* _YOUR OBJECTIVE_:
In the entries below, find the line with "(HSE06) | - | 18.6 |" and the line with "(r2SCAN) | - | 15.8 |"; give again those lines and every line between them, exactly.
BEGIN EXERCISE INPUT
| Crystal | Space group | experimental value | Method | Remark | Volume per atom [Å^3/atom] |
|---|---|---|---|---|---|
| barium manganese cobalt phosphide BaMnCoP2 | I-4m2 | - | r2SCAN+rVV10 | - | 17.7 |
| K1 Li1 O4 Se1 | Imm2 | - | hybrid DFT (HSE06) | - | 18.6 |
| MgIrGe | P4/nmm | - | DFT (r2SCAN) | - | 17.1 |
| Pd-Ag compound Pd4Ag5 | I4/mmm | - | DFT (PBEsol) | - | 15.6 |
| lithium oxide LiO3 | Imm2 | volume 9.78 Å³/atom (diffraction) | PET-MAD-S 1.6 (machine-learned potential) | - | 9.4 |
| Mg-Zr-Ni compound MgZrNi2 | Amm2 | - | DFT (r2SCAN) | - | 15.8 |
| cadmium platinum germanide CdPtGe | Pnma | - | PET-OMAD-S (machine-learned potential) | doubtful: it relaxed to a cell whose proportions differ from the given one's by over 8% | 17.4 |
| Ti-Co-Al compound TiCoAl | P-62m | - | PET-OMat-S (machine-learned potential) | - | 13.8 |
| Co4 Ge3 Hf2 Si1 | Amm2 | - | DFT (PBEsol) | doubtful: it relaxed to a cell whose proportions differ from the given one's by over 8% | 13.8 |
| indium aluminum gallium phosphide In2AlGa3P6 | Cm | - | DFT (PBEsol) | - | 22.0 |
| U2ReAl3 | P63/mmc | - | DFT (PBEsol) | - | 17.7 |
| Ca2Al2O5 | Ima2 | - | hybrid DFT (HSE06) | - | 11.3 |
| Ca-Ga compound CaGa4 | Fmmm | - | DFT (r2SCAN) | - | 19.9 |
| titanium hafnium tin sulfide Ti2HfSnS8 | P-1 | - | rev-vdW-DF2 | - | 20.8 |
| Ca-Mg-In compound CaMgIn | P4/nmm | - | MACE-MPA-0 (machine-learned potential) | - | 28.5 |
| Cu3 Sc3 Se8 Si1 | P-4 | - | DFT (r2SCAN) | - | 24.7 |
| In2BiSb3 | P-6m2 | - | DFT-LDA | - | 27.4 |
| magnesium mercury zinc telluride MgHg2ZnTe4 | R3m | - | DFT (PBEsol) | - | 32.6 |
| strontium platinum hydride Sr2PtH6 | Cmce | - | PET-MAD-S 1.6 (machine-learned potential) | - | 12.1 |
| Hf2VS4Se2 | C2/m | - | rVV10 | - | 22.1 |
| Cr-Pt compound CrPt5 | P4/mmm | - | DFT (r2SCAN) | - | 15.0 |
| Ag2 Cu1 Fr1 S1 Te1 | Cm | - | DFT (r2SCAN) | - | 34.9 |
| magnesium hafnium zirconium nitride MgHfZr3N5 | Cm | - | DFT (PBEsol) | - | 11.4 |
| Sr3CaMgIn3 | R3m | - | DFT (r2SCAN) | - | 32.7 |
| Bi1 Cl4 Te2 | P-1 | - | r2SCAN+D3(BJ) | - | 32.4 |
| La3Pd2Au3 | Cmcm | - | PET-OMAD-S (machine-learned potential) | - | 23.4 |
| Sc2In2GaN5 | C2/m | - | PET-OMat-S+D3(BJ) (machine-learned potential) | - | 11.5 |
| Hf3O | R-3c | - | MACE-MPA-0 (machine-learned potential) | - | 17.1 |
| Ag4CdHgSn2S4Se4 | P1 | - | DFT (PBEsol) | - | 25.5 |
| La-Al compound La6Al7 | R-3m | - | PET-OMAD-S (machine-learned potential) | - | 24.2 |
| Cl1 O3 Tl1 | R3m | - | hybrid DFT (HSE06) | doubtful: it relaxed to a cell whose proportions differ from the given one's by over 8% | 18.7 |
| Ta-Rh-Pt compound Ta5Rh4Pt | P4/mmm | - | MACE-MPA-0 (machine-learned potential) | - | 16.1 |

formula & space group & system & theory & theoretical smallest direct gap [eV] \\
\hline
cristobalite-type BPO4 & I-4 & -3% biaxial strain in the (001) plane, other dimensions held & HSE06@PBE & 9.819 \\
Sb4Se3Te3 & - & sheet, +1.5% biaxial strain in its plane & HSE06@PBE & 0.881 \\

Calculated properties

Within r2SCAN meta-GGA, TeSe3O9 [Cc] is found to have a C11 of 45.3 GPa, a C12 of 5.8 GPa, a C13 of 21.3 GPa, a C22 of 34.5 GPa, a C23 of 11.9 GPa and a C33 of 55.7 GPa.

Within r2SCAN meta-GGA, BaPd3P [P4/nmm] is found to have a heat of formation of -0.81 eV atom⁻¹.

orthorhombic Ca5Rh2Au2 [Cmce, orthorhombic] was studied in r2SCAN meta-GGA, where its imaginary part of the interband dielectric function at 3 eV equals 8.8 and its imaginary part of the interband dielectric function at 5 eV equals 4.0.

Within r2SCAN meta-GGA, monoclinic Au5Ga2Ge2 [C2/m, monoclinic] is found to have a minimum gold–germanium bond distance d_min of 2.54 Å and a minimum gold–gallium bond distance d_min of 2.56 Å.

Within r2SCAN meta-GGA, orthorhombic Y3O2N [Pnma, orthorhombic] is found to have a computed band-gap energy of 0.00 eV.

monoclinic NbIr [P2_1/m, monoclinic] was studied in r2SCAN meta-GGA, where its small-sphere absorption in water over the 400–700 nm range equals 8.7 μm²/μm³ and its small-sphere absorption in water over the 700–1350 nm range equals 4.3 μm²/μm³.

Within r2SCAN+rVV10, monoclinic Zr4GeTe5 [C2/m, monoclinic] is found to have a heat of formation of -1.02 eV atom⁻¹.

Within r2SCAN meta-GGA, orthorhombic Li4Br3Cl [Pmn2_1, orthorhombic] is found to have an average Bader charge of Li of 0.90 e, an average Bader charge of Br of -0.89 e and an average Bader charge of Cl of -0.92 e.

Sr2MgIn2 [C2/m] was studied in r2SCAN meta-GGA, where its C46 equals 1.7 GPa.

Within r2SCAN meta-GGA, orthorhombic ScPdGa2 [Cmcm, orthorhombic] is found to have an average Bader volume of Sc of 11.6 Å3, an average Bader volume of Pd of 21.2 Å3 and an average Bader volume of Ga of 17.1 Å3.

orthorhombic W2PdPt3 [Pmm2, orthorhombic] was studied in r2SCAN meta-GGA, where its per-atom electron population of the occupied W(5d) states equals 4.9, its mean energy of the filled tungsten 5d states measured from the Fermi level equals -3.35 eV, its per-atom electron population of the occupied Pd(4d) states equals 9.2, its mean energy of the filled palladium 4d states measured from the Fermi level equals -3.83 eV, its per-atom electron population of the occupied Pt(5d) states equals 8.8 and its mean energy of the filled platinum 5d states measured from the Fermi level equals -4.28 eV.

Within r2SCAN meta-GGA, tetragonal Zr6C2N [P4_2/mnm, tetragonal] is found to have an imaginary part of the interband dielectric function at 3 eV of 10 and an imaginary part of the interband dielectric function at 5 eV of 9.2.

First-principles data

1. MgY2O4 (Fd-3m): r2SCAN static dielectric constant ε_0 13
2. Mg5Se2Te3 (I-4m2): PBEsol+D3(BJ) formation energy per atom -0.9 eV per atom
3. Ag2In (Cm): r2SCAN lowest zone-center optical phonon frequency (negative if imaginary) 56.33 cm⁻¹
4. HfNbTi2N4 (I4/mmm): PBEsol electron-phonon resistivity at 300 K 27 μΩ-cm
5. half-Heusler CdCuSb: LDA electronic DOS in a window of about ±0.2 eV centered on the Fermi energy 0.300 states/eV per atom, mean carrier speed at the Fermi energy 8.947 10⁵ m/s
6. LiCu3 (Pm-3m): PBEsol volume per atom 11 Å³ per atom
7. Ti2Mo2CN (Imm2): HSE06 volume per atom 12 Å³ per atom
8. BeZnSn2N4 (I-4): PBEsol lowest zone-center optical phonon frequency (negative if imaginary) 150.8 cm⁻¹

r2SCAN gives SrSiF6 (strontium silicofluoride) (R-3, rhombohedral) a net magnetic moment of 0.0 μB/atom.
r2SCAN predicts that TiRu3B2 (C2/m) has a formation energy of -0.5 eV/atom.
r2SCAN gives AgLi2SiO4 (C2/c, monoclinic) a largest atomic moment of 0.39 μB, a magnetisation of 0.00 T and a lead of parallel spins over the best other order of -60 meV per magnetic atom.
r2SCAN+rVV10 predicts that the (11-1) surface of Mn3Te2Cl4 (P21/c) (remark: may be polar) has a surface energy of 0.3 J/m2.
r2SCAN+rVV10 predicts that MnNiS2 (P63/mmc, hexagonal) has a formation energy of -0.8 eV/atom.
r2SCAN predicts that defect chalcopyrite Al2HgSe4 has a formation energy of -0.8 eV/atom.
r2SCAN+rVV10 predicts that Bi4Se5 (P-3m1, trigonal) has a density of 7.90 g/cm³, an energy above competing phases of 107 meV/atom, a cohesive energy of 2.93 eV/atom and a states at Fermi level of 0.37 per eV per atom.
r2SCAN+rVV10 gives Cu2NiWS5 (P3) a volume of 17 Å³/atom.
RPBE predicts that AlCo9 (P4/m, tetragonal) (compare: mixture) has a volume in RPBE of 11.56 Å³ per atom, a formation energy in RPBE of -0.028 eV per atom and a largest moment on an atom in RPBE of 1.88 μB.
r2SCAN gives CuNiW2 (P1, triclinic) a net magnetic moment of 0.0 μB/atom.
r2SCAN+rVV10 predicts that NbBi3O3 (P-1, triclinic) (NSP calculation) has a density of 8.28 g/cm³, a cohesive energy of 4.79 eV/atom and a states at Fermi level of 0.081 per eV per atom.
r2SCAN+rVV10 gives RuIrO5 (Cc) a net magnetic moment of 0.0 μB/atom.
r2SCAN+rVV10 predicts that InCo2AgTe6 (Cm, monoclinic) has a volume of 26 Å³/atom.
r2SCAN gives Ti4CoC2 (Cmcm) a density of 5.30 g/cm³, an energy above competing phases of 94 meV/atom, a cohesive energy of 6.19 eV/atom and a states at Fermi level of 0.39 per eV per atom.
r2SCAN predicts that Cu2Ba3O5 (Cmcm, orthorhombic) has a volume of 17 Å³/atom.
r2SCAN gives RuMnAs (P4/nmm, tetragonal) a largest atomic moment of 3.95 μB, a magnetisation of 0.00 T, a size of the spin polarisation at Fermi level of 0.00 % and a lead of parallel spins over the best other order of -46.5 meV per magnetic atom. Experimentally, RuMnAs (Fe2P type, P-62m) has a saturation moment per atom of 1.3 μB.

First-principles data

[BEEF-vdW] monoclinic Ga3AlSeTe2S3 [Cm, monoclinic]: density of states within about 0.4 eV of the Fermi energy = 0.076 states/eV per atom
[DFT-r2SCAN] hexagonal Sr2AgGa3 [P-6m2, hexagonal]: c-axis resistivity scaling figure of merit (ρ_0λ) = 13.45 10⁻¹⁶ Ω m²
[LAK] orthorhombic HfW3B4 [Pmm2, orthorhombic] (remark: doubtful: it includes the strain energy of another functional's geometry): formation energy per atom = -0.46 eV atom⁻¹
[DFT-r2SCAN] wurtzite zinc telluride [P63mc, hexagonal], +3.38% shear strain between [0001] and [1-100]: lattice thermal conductivity at 300 K, averaged over x, y and z = 14.79 W/(m·K), 300 K lattice thermal conductivity (LTC) transverse to the c axis = 15.04 W/(m·K), c-axis κ_lat at 300 K = 14.29 W/(m·K), isotropic average of the lattice thermal conductivity tensor at 300 K in the absence of isotopic disorder = 15.32 W/(m·K); vs observed: unstrained ZnTe (F-43m): thermal conductivity = 18 W/(m K) (300 K), thermal conductivity = 0.18 W/(cm K) (300 K, lattice part); unstrained ZnTe (cubic, F-43m): thermal conductivity = 0.18 W/(cm K) (300 K)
Compound  Theory  Remark  Result
SiI2 adsorbed on Si-terminated tetragonal MoSi2(112)  rev-vdW-DF2  a pose with a barely broken bond is lower; some starts fell apart, so it may be short-lived  shortest bond from adsorbate Si to surface Si 2.33 angstrom; shortest interfacial Si–Mo bond, adsorbate Si to surface Mo 2.55 angstrom; r_max(I–Si), adsorbate-internal bonds 2.54 angstrom
SiH2SiH2/C54-TiSi2(131) (Si/Ti-terminated, axis convention a < b < c)  rev-vdW-DF2  some starts fell apart, so it may be short-lived  shortest bond from adsorbate Si to surface Si 2.35 angstrom; shortest interfacial Si–Ti bond, adsorbate Si to surface Ti 2.59 angstrom; shortest interfacial H–Ti bond, adsorbate H to surface Ti 1.94 angstrom; r_max(Si–H), adsorbate-internal bonds 1.61 angstrom; internal Si-Si bond length of the adsorbate 2.49 angstrom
First-principles data

Formula & Space group & System & Functional & Remark & Workfunction [eV] & lab value \\
\hline
V$_7$W$_2$Mo$_2$ (1 0 0) surface & C2/m & 5.4 Å thick film & r2SCAN+SOC & - & 3.52 & - \\
CaAuAs & - & (11-20) film, about 11 Å thick (on the ordered crystal's own axes), with Bi for the outermost As & rev-vdW-DF2 & doubtful & 3.85 & - \\
Sc$_4$ZrN$_4$ (1 0 1) surface & I4/m & 11.4 Å thick film & BEEF-vdW & - & 3.21 & - \\
Pt$_2$AuSn$_4$ & - & (0001) film, thickness ≈ 9 Å, indices referred to the ordered cell, Al substituted for the outermost Sn & HSE06 & - & 4.54 & - \\
LiTaCoAl & F-43m & (110) surface, 8.3 Å film & PBEsol & - & 3.51 & - \\
V$_7$Si (1 0 0) surface & I4/mmm & 8.4 Å thick film & r2SCAN & - & 4.61 & - \\
ScPd$_6$Sn$_2$ (10$\bar{1}$0) surface & P$\bar{6}$2m & 6.5 Å thick film & HSE06 & - & 4.63 & - \\
PtBi2Se & R-3m & (11-20) surface, 5.9 Å film & r2SCAN & - & 4.52 & - \\
CaZrIr$_2$ (1 1 0) surface & P4/mmm & 4.5 Å thick film & LDA & - & 3.36 & - \\
ZrPtGa$_2$ (0 0 1) surface & Pnma & 14.8 Å thick film & r2SCAN+SOC & - & 4.04 & - \\
Pt$_2$AgB (1 0 0) surface & P2$_1$/m & 11.2 Å thick film & HSEsol & - & 5.09 & - \\
Ir$_2$O$_2$F$_3$ (1 1 0) surface & C2/c & 8.7 Å thick film & vdW-DF3-opt2 & - & 5.87 & - \\
Ti$_2$TaNbC$_4$ (1 1 0) surface & P4mm & 11.0 Å thick film & r2SCAN & - & 3.70 & - \\
CoNiAs (10$\bar{1}$0) surface & P$\bar{6}$2m & 20.8 Å thick film & PBEsol & - & 4.88 & - \\
CoCuAl (1 0 0) surface & P2$_1$/m & 15.4 Å thick film & vdW-DF-cx & - & 4.49 & - \\
Pt$_2$PdGe$_4$ (10$\bar{1}$1) surface & R$\bar{3}$m & 10.2 Å thick film & GAM & - & 4.45 & - \\
fcc platinum (3 1 1) surface & - & 3.5 Å thick film & PBEsol & - & 5.49 & Pt (fcc (A1), Fm-3m): work function = 5.3 eV (thermionic) \\
Sc$_4$HfRu (1 1 0) surface & P4/mmm & 9.0 Å thick film & HSE06 & - & 3.40 & - \\
ordered W$_{1.5}$Mo$_{1.5}$Al (10$\bar{1}$0) surface & R32 & 10.1 Å thick film & LDA & - & 4.27 & - \\
Rh$_2$Cu$_2$Zn$_3$ (0001) surface & R$\bar{3}$m & 18.1 Å thick film & LDA & - & 4.91 & - \\
Ta$_2$S & - & substitutional vanadium impurity at the tantalum site (13-fold site) in a sheet, 6.25% V doping & r2SCAN & doubtful & 3.99 & - \\
MoNi$_2$ (10$\bar{1}$1) surface & P6/mmm & 10.2 Å thick film & GAM & - & 4.56 & - \\
Hf$_2$ZnC & - & (10-10) film, thickness ≈ 8 Å, indices referred to the ordered cell, Pb substituted for the outermost Zn & LDA & - & 3.80 & - \\
PtNi$_2$ (0 0 1) surface & I4$_1$/amd & 11.0 Å thick film & PBEsol & - & 5.40 & - \\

First-principles data

Crystal & Symmetry & Method & Result \\
\hline
Ba5Bi2O2 & P4/mmm & HSE06+SOC & undoped Seebeck coefficient (a, 300 K) 262 μV/K; undoped Seebeck coefficient (a, 600 K) 178 μV/K; undoped Seebeck coefficient (a, 900 K) 143 μV/K; undoped Seebeck coefficient (c, 300 K) -341 μV/K; undoped Seebeck coefficient (c, 600 K) -214 μV/K; undoped Seebeck coefficient (c, 900 K) -150 μV/K \\
AgCuGa$_{2}$Se$_{4}$ & No. 82 & HSE06+SOC & undoped Seebeck coefficient (900 K) -522 μV/K \\
YBi$_{2}$O$_{4}$F & No. 123 & r2SCAN+SOC & undoped Seebeck coefficient (a, 900 K) -714 μV/K; undoped Seebeck coefficient (c, 900 K) -55 μV/K \\
RhSi (rhodium monosilicide) & No. 14 & HSE06+SOC & undoped Seebeck coefficient (300 K) -4 μV/K; undoped Seebeck coefficient (600 K) -6 μV/K; undoped Seebeck coefficient (900 K) -11 μV/K \\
Calculated properties

InWO4F in C2/m | r²SCAN | calculated E_gap 5.03 eV
intermetallic Nb5Mo4Cu in P4/mmm | r²SCAN | principal component of the electric field gradient at the copper site -0.69 ×10²¹ V/m² | EFG asymmetry parameter η at the Cu site 0.00 | absolute value of the nuclear quadrupole coupling constant of copper 3.69 MHz | highest Cu NQR frequency 1.84 MHz
Ba2Sc2Si2O in I4/mmm | r2SCAN+rVV10 | oxygen 2p occupation number per atom 5.0 | mean energy of the filled oxygen 2p states measured from the Fermi level -5.51 eV
strontium uranium neptunium sulfide (Sr2UNpS6) in P2_1/c | r2SCAN+rVV10 shifted to the HSE06 gap | calculated onset energy in excess of the band gap Eg 0.09 eV | direct-transition absorption onset at α = 10 × 10⁴ cm⁻¹ 2.24 eV | direct absorption coefficient at 589 nm 0.78 per μm | limiting efficiency of a 0.5-micrometre-thick solar cell based on the direct absorption spectrum 19.7 %
intermetallic V3Zn in Cmmm | r²SCAN | ε2 at 3 eV excluding the intraband (Drude) term 21 | ε2 at 5 eV excluding the intraband (Drude) term 7.8
mercury indium fluoride (HgIn2F2) in I4/mmm | r²SCAN | mercury 5d density of states at the Fermi energy per eV per mercury atom 0.001 | indium 5s density of states at the Fermi energy per eV per indium atom 0.043 | indium 5p density of states at the Fermi energy per eV per indium atom 0.084 | fluorine 2p density of states at the Fermi energy per eV per fluorine atom 0.011
gold indium antimonide (Au4InSb) in P2/c | r²SCAN | principal component of the electric field gradient at the indium site -10.4 ×10²¹ V/m² | EFG asymmetry parameter η at the In site 0.79 | absolute value of the nuclear quadrupole coupling constant of indium 194 MHz | highest In NQR frequency 30.6 MHz | principal component of the electric field gradient at the antimony site 7.24 ×10²¹ V/m² | EFG asymmetry parameter η at the Sb site 0.61
potassium neptunium hafnium sulfide (K2NpHfS4) in P2/m | r²SCAN | N(EF) with SOC 0.38 per eV per atom
rubidium strontium mercury chloride (RbSrHgCl5) in C2/c | r2SCAN+rVV10 | ⟨q_Bader⟩(Rb) 0.88 e | ⟨q_Bader⟩(Sr) 1.63 e | ⟨q_Bader⟩(Hg) 0.90 e | ⟨q_Bader⟩(Cl) -0.68 e
Zr4NiGa3 in Pmm2 | r²SCAN | elastic constant C11 161 GPa | elastic constant C12 125 GPa | elastic constant C13 75.7 GPa | elastic constant C22 188 GPa | elastic constant C23 78.6 GPa | elastic constant C33 246 GPa
intermetallic CaAu6Zn6 in P6/mmm | r²SCAN | average QTAIM atomic volume of Ca 12.5 Å^3 | average QTAIM atomic volume of Au 22.0 Å^3 | average QTAIM atomic volume of Zn 12.2 Å^3
intermetallic LaMgIn2 in Fm-3m | r²SCAN | CIELAB lightness L* 82 | redness (a*) 4 | CIELAB b* 2 | C* 4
END EXERCISE INPUT
* _OUTPUT FOR THIS TASK_:
| K1 Li1 O4 Se1 | Imm2 | - | hybrid DFT (HSE06) | - | 18.6 |
| MgIrGe | P4/nmm | - | DFT (r2SCAN) | - | 17.1 |
| Pd-Ag compound Pd4Ag5 | I4/mmm | - | DFT (PBEsol) | - | 15.6 |
| lithium oxide LiO3 | Imm2 | volume 9.78 Å³/atom (diffraction) | PET-MAD-S 1.6 (machine-learned potential) | - | 9.4 |
| Mg-Zr-Ni compound MgZrNi2 | Amm2 | - | DFT (r2SCAN) | - | 15.8 |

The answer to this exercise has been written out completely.